Altman's rapport with actors is evident here, though a significant amount of improvisation is not. The easygoing performances he coaxes from company players Daryl Hannah (Atman's short-lived TV series "Gun"), as Magruder's loyal assistant Lois, and Robert Downey Jr. (Short Cuts), as womanizing snoop Clyde, nevertheless lack the looseness we've come to expect from an Altman ensemble. Branagh demonstrates somewhat untapped range here with a flawless southern drawl, and his eagerness to play Magruder as an occasionally charmless dimwit is admirable–if the acting is straight-arrow professional, at least the characters are proto-Altman antiheroes. Davidtz makes for a subtle femme fatale, convincing us that she's oblivious to her sexuality even as she uses it to get what she wants. The epitome of this difficult portrayal arrives near the start of the picture, when Mallory chooses a moment she's au naturel to beg for Magruder's compassion.

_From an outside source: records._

Calculated properties

We ran HISS on a slab cut parallel to the (010) plane of MgCdHgS3 (~8 Å slab cut parallel to {100} of the tetragonal parent structure, with Te occupying the outermost S sites) and found that its calculated minimum vertical band gap is 1.832 eV.
When a neutral selenium vacancy (site 2 of 4) in ordered ZnS0.5Se0.5 (Cm) (32 atoms per supercell, pure elements as reference) is calculated with MS-PBEl (remark: doubtful: it includes the strain energy of another functional's geometry), the formation enthalpy is 3.34 eV.
We ran PBEsol on Mg2SnZnO4 (Pm) and found that its bulk elastic modulus is 91 GPa.
We ran r²SCAN on ordered Cs0.25K0.75HfTe2 (R3m) and found that its heat of formation is -1.03 eV per atom.
We ran r²SCAN+D4 on selenium-site arsenic in ordered Mg0.25Cd0.75Se (P-43m) (site fraction 1/16) and found that its substitutional energy is 2.57 eV.
We ran HSE06 on ordered Hf0.75Ti0.25O2 (P-43m) and found that its calculated widest gap in the density of states around EF is 5.143 eV and its calculated HOMO-LUMO gap is 5.143 eV.
When copper-site silicon in L10 AuCu (P4/mmm) (site fraction 1/16) is calculated with PBEsol, the substitutional energy is 0.23 eV.
When the (10-11) surface of AuCu2Sn4 (R-3m) (11.2 Å film) is calculated with optB88-vdW, the workfunction is 4.19 eV.
We ran optPBE-vdW on a neutral W vacancy in Ti4WAl2C3 (R3m) (40-atom cell) and found that its N(E) within ~0.4 eV of EF is 0.373 states/eV per atom.
When Cu4Hg2Sn2Te7I (P1) (dopants close together) is calculated with PBEsol, the energy of the pair relative to the two isolated defects is -0.086 eV.
We ran PBEsol on carbon-site phosphorus in tetragonal yttrium dicarbide (site fraction 1/16) and found that its substitutional energy is 0.40 eV.
When silver-site lead in Mg13Ag2 (P-1) (site fraction 1/6) is calculated with r²SCAN, the substitutional energy is 0.37 eV.
We ran PBEsol+DMFT on the (11-20) surface of CoAg3Al3 (R3m) (4.3-Å-thick slab) and found that its maximum PM-phase persistent d-shell moment is 1.183 μ_B, its largest instantaneous d-shell magnetic moment is 1.676 μ_B and its QP mass enhancement is 2.873.
When ordered Ba0.5Sr0.5RuO3 (I-42m) is calculated with PBEsol, the net spin moment is 0.32 μB per atom.
We ran BEEF-vdW on YZnSbO (P4/nmm) (remark: doubtful: the gap is so narrow that the bands may be inverted) and found that its direction-averaged hole mass mh (harmonic mean) is 0.311 m₀.
When the (110) surface of BaScAuTe3 (Cmcm) (8.3 Å film) is calculated with HSEsol, the EA is 3.14 eV.
We ran r²SCAN on gallium-site lead (site 2 of 2) in In2GeGa2Te5 (Cm) (site fraction 1/6) and found that its substitutional energy is -0.36 eV.
We ran r²SCAN on substitutional lithium in diamond-cubic germanium (doped with 6.25% lithium) and found that its ⟨d⟩ from the doped site to its 4 NNs is 2.756 angstrom and its ΔV/V (per-atom volumes) is -0.417 %.
We ran HSE06 on a neutral Rb interstitial in Rb2GeF6 (P63mc) (36-atom cell, from the pure elements) (remark: doubtful: it includes the strain energy of another functional's geometry) and found that its formation enthalpy is 2.29 eV.
When MgPd6Ag5 (Cmmm) is calculated with HSE06, the N(E) within ~0.4 eV of EF is 0.281 states/eV per atom.
When the (11-20) surface of Ru3Co2Ni (P3m1) (7.9-Å-thick slab) is calculated with LDA (remark: doubtful: it includes the strain energy of another functional's geometry), the surface energy γ is 3.55 J m⁻².
When nickel-site copper in Zr3Ni (Cmcm) (site fraction 1/6) is calculated with HSE06, the N(E) within ~0.4 eV of EF is 0.820 states/eV per atom.
When the (110) surface of ZnInSn (F-43m) (4.6-Å-thick slab) is calculated with HISS, the workfunction is 4.23 eV.
We ran r²SCAN on the (110) surface of Sr4O3F2 (C2/m) (10.2-Å-thick slab) and found that its ⟨dNN⟩ is 2.346 angstrom, its separation of the film's two opposite outermost atomic planes is 9.725 angstrom and its minimum interatomic distance is 2.166 angstrom.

Magruder's paranoia is unfortunately one of the film's least persuasive elements, both in terms of plot and character. Altman is no stranger to mental breakdown and anguish (witness his deft handling of Griffin Mill (Tim Robbins) in The Player), but in The Gingerbread Man, they serve the resolution a little too comfortably–it's the climax feeding the foreshadow. Altman's trademark zooms and wide angles are in full effect and breathe fresh air into the Grisham program. He also drenches every exterior in increasingly harsh rain and it doesn't feel like an atmospheric gimmick–the constant downpour serves to alternately draw us deeper into the story and put us on edge. It's a soundtrack. (The film's literally sunny epilogue is atypically optimistic of Altman and also jarring to the senses.) Why only two-and-a-half stars? Because there are now as many lawyer movies as there are lawyer jokes, and no matter the auteur, it won't change the fact that movies in the vein of The Gingerbread Man are ultimately played out.